You could also, I suppose, just go to Vermont or New York for the weekend and watch the Super Bowl there.

Or just watch the Canadian ads

They’re not all awful.

6 thoughts on “How Canadians can watch Super Bowl LIV with American ads (the 2021 guide)

    1. Fagstein Post author

      Yes. Generally speaking, if you’re in a suburb of a city with a CTV station, you’ll face substitution. If you want to check, just tune into an American channel during primetime carrying the same show as CTV and see if you see the CTV logo or CTV commercials.

      Reply
  1. Anonymous

    If you want to watch any of those Super Bowl ads, check out TVGuide.com. They had about a dozen of them this Sunday morning.
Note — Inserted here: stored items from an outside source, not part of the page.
| Compound | Symmetry | Theory | Mean Bader basin volume V_Bader of K [Å3] | Mean Bader basin volume V_Bader of V [Å3] | Mean Bader basin volume V_Bader of Te [Å3] | Mean Bader basin volume V_Bader of O [Å3] |
|---|---|---|---|---|---|---|
| KV2TeO8 | C2/m, no. 12 | r2SCAN | 20.7 | 7.9 | 9.9 | 17.4 |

Calculated properties

* TiNbO4 (P-4m2, No. 115), using the TiGeO4 cell parameters: PBE density of electronic states g(E) within roughly 0.2 eV on either side of the Fermi level 0.523 states/eV per atom, spin polarisation near the Fermi level 93.66 %, largest local spin magnetic moment μ_spin 0.509 μB
* LiFeP (P4/nmm), +3% uniaxial strain along [001], other dimensions held: rSCAN density of electronic states g(E) within roughly 0.2 eV on either side of the Fermi level 0.487 states/eV per atom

Computed values

β-Si3N4(0001) with 6.0 OH and 6.0 NH per nm², reaction O-H* + MoOF4 → O-MoOF3* + HF, 1.50 nm² cell by r2SCAN+rVV10 (remark: not checked against measurements; the slab has a lower form) -> reaction energy between isolated reactants and isolated products -0.32 eV
dissociative attachment of a free electron to PS2 (gas phase, products PS⁻ and S) by CCSD(T)//ωB97X-D3(BJ) (remark: not checked against measurements) -> thermodynamic energy threshold E_thr at 0 K 1.57 eV
pair of neutral Y and Rh atoms in vacuum, lowest electronic state found, head-on collision, by centre-of-mass energy by scalar-relativistic CCSD(T) (remark: not checked against measurements; less sure, as one determinant describes the pair poorly) -> r_min at 1 eV 1.655 Å, r_min at 3 eV 1.610 Å, r_min at 10 eV 1.502 Å, r_min at 30 eV 1.341 Å, r_min at 1000 eV 0.671 Å
gaseous GeCl3Br⁻, doublet, anion of: bromotrichlorogermane by ωB97X-D3(BJ) -> net atomic charge of germanium in the Hirshfeld scheme 0.22 e, lowest Hirshfeld (stockholder) charge at any one chlorine centre -0.33 e, most positive Cl net atomic charge by Hirshfeld partitioning -0.26 e, net atomic charge of bromine in the Hirshfeld scheme -0.36 e, Hirshfeld spin density on Ge 0.36, lowest Hirshfeld spin population on a single Cl atom 0.07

Simulation summary

When dissociative electron capture by gaseous (SiH<sub>3</sub>)<sub>2</sub>O to give SiH<sub>2</sub>(OSiH<sub>3</sub>) + H⁻ is calculated with PBE0-D3(BJ)//ωB97X-D3(BJ) (remark: not checked against measurements), the thermodynamic threshold (T = 0 K) is 3.15 eV.
When the gas-phase dissociative electron attachment e⁻ + Ga(allyl)2 → Ga(allyl)⁻ (rearranged) + allyl is calculated with ωB97M-V//ωB97X-D3(BJ) (remark: not checked against measurements), the thermodynamic threshold (T = 0 K) is 0.61 eV.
Simulation summary

Formula, Symmetry, System, Functional, Remark, Result
Mg2GeO4, Fd-3m, -2% biaxial strain in the (001) plane, DFT-r2SCAN, -, ε_s 8
AuSn2Sb, R3m, -, DFT-PBEsol, -, compression modulus 66 GPa
RbYIn₂F₆, "R3, No. 146", at a pressure of 6 GPa, PET-OMat-S (machine-learned potential), -, lowest zone-centre optic mode frequency (negative when imaginary) 55.37 1/cm
ordered Al₁.₅Ga₀.₅CO, "Fmm2, No. 42", -, HISS, doubtful, hole effective mass m_h* harmonically averaged over directions 0.561 m_0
According to PBEsol, from the Fermi surface, tetragonal Zr₃Te [I4̄, No. 82] has a mean plasma frequency of 1.38 eV. At the r²SCAN+rVV10 level, hexagonal CsSnBi [P6̄m2, No. 187] shows a net spin moment of 0.0 μ_B/atom. According to DFT-r2SCAN, orthorhombic GdCo₂NiB₂ [Cmmm, No. 65] has a shear modulus G of 119.5 GPa and an elastic modulus (E) of 299 GPa. According to DFT-r2SCAN, LaNi4Ga [P-6m2] has a theoretical electronic band gap of 0.0 eV.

{"formula": "free-standing (011) slab of nonpolar orthorhombic (Pbcn) ZrO2 with 5 cation layers", "case": "indices defined for lattice constants 5.0, 5.6, 5.2 Å, nothing adsorbed", "xc": "r2SCAN+rVV10", "remark": "not checked against measurements; the Pbcn crystal isn't quite a minimum; it may have no barrier to the lower form; only metastable", "surface stress along the 5.03 Å cell edge (tensile positive) [N/m]": 0.66, "surface stress component perpendicular to the 5.03 Å axis (positive in tension) [N/m]": -0.72, "absolute value of the shear surface stress τxy with x parallel to the 5.03 Å lattice vector [N/m]": 0.01}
r²SCAN + SOC run on C1 Rh3 Sc1 (space group Pm3̄m, no. 221), positive charge carriers (holes) (remark: The undoped crystal's own electrons and holes change the coefficient by 10 μV/K or more up to 10²⁰ per cm³ at 300 K, up to 10²¹ at 600 K and up to 10²¹ at 900 K, and the second set's often at heavier doping and lower temperature too. Those values hang on the overlap, and on giving electrons and holes the same relaxation time. r2SCAN can close a real gap. HSE06 gives these bands no gap) finished: Seebeck coefficient at 900 K and a carrier concentration of 1e+18 cm⁻³ = 37 uV/K, Seebeck coefficient at 900 K and a carrier concentration of 1e+19 cm⁻³ = 39 uV/K, Seebeck coefficient at 900 K and a carrier concentration of 1e+20 cm⁻³ = 50 uV/K, Seebeck coefficient at 900 K and a carrier concentration of 1e+21 cm⁻³ = 118 uV/K
DFT-r2SCAN run on CuInMo2O8 (space group C2/c), at 300 K finished: median phonon group velocity (heat-carrying modes, minimum-κ direction) = 1.9 km/s, median τph (heat carriers, lowest-κ direction) = 7.6 ps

    As for WFFF-TV 44.1 (RF43), you are correct, their puny 47kw power output from Mount Mansfield in Vermont can be a hit and miss in the Montreal area. I certainly don’t get a strong enough signal to get a picture lock. They would need to almost double that power output to the levels of WETK 33.1 (RF32) in order to get a solid signal into most of Montreal. I doubt very much this will be accomplished even when they move to RF16 this year.

    Let’s face it. The real problem with CTV’s Super Bowl coverage is the missing US Super Bowl ads. They are as much a part of the game as the actual game. Football fans watch the game. Non football fans enjoy the ads. End result, approx 100 million US viewers glued to FOX for almost 5 hours straight. The US networks, and the ad companies know this. Unfortunately this is not understood this side of the border. The whole thing is an event, and should be presented that way. If CTV had any brains, they would arrange to be a US network affiliate for the day, carry all the US ads, and then us the local affiliate time for ads to run Canadian ads, and super charge that rate to make a profit. US network affiliates certainly use their local ad time to add revenue to their bottom line. Hell with a plan like that, they might even be lucky enough to get SimSub all over Canada, because they would act as the US Networks Canadian affiliate for the day.

    Reply
    1. Fagstein Post author

      If CTV had any brains, they would arrange to be a US network affiliate for the day, carry all the US ads, and then us the local affiliate time for ads to run Canadian ads, and super charge that rate to make a profit.

      Why would CTV voluntarily give up control of its advertising during one of the biggest events of the year? U.S. advertisers without business in Canada aren’t going to pay CTV, so why would CTV air their ads?

      Reply
  2. BMSM

    No CTV simsub on Cogeco here in the Ottawa Valley tonight… the FOX HD feed is in the clear, complete with American ads. Watching the game tonight via WJBK Detroit.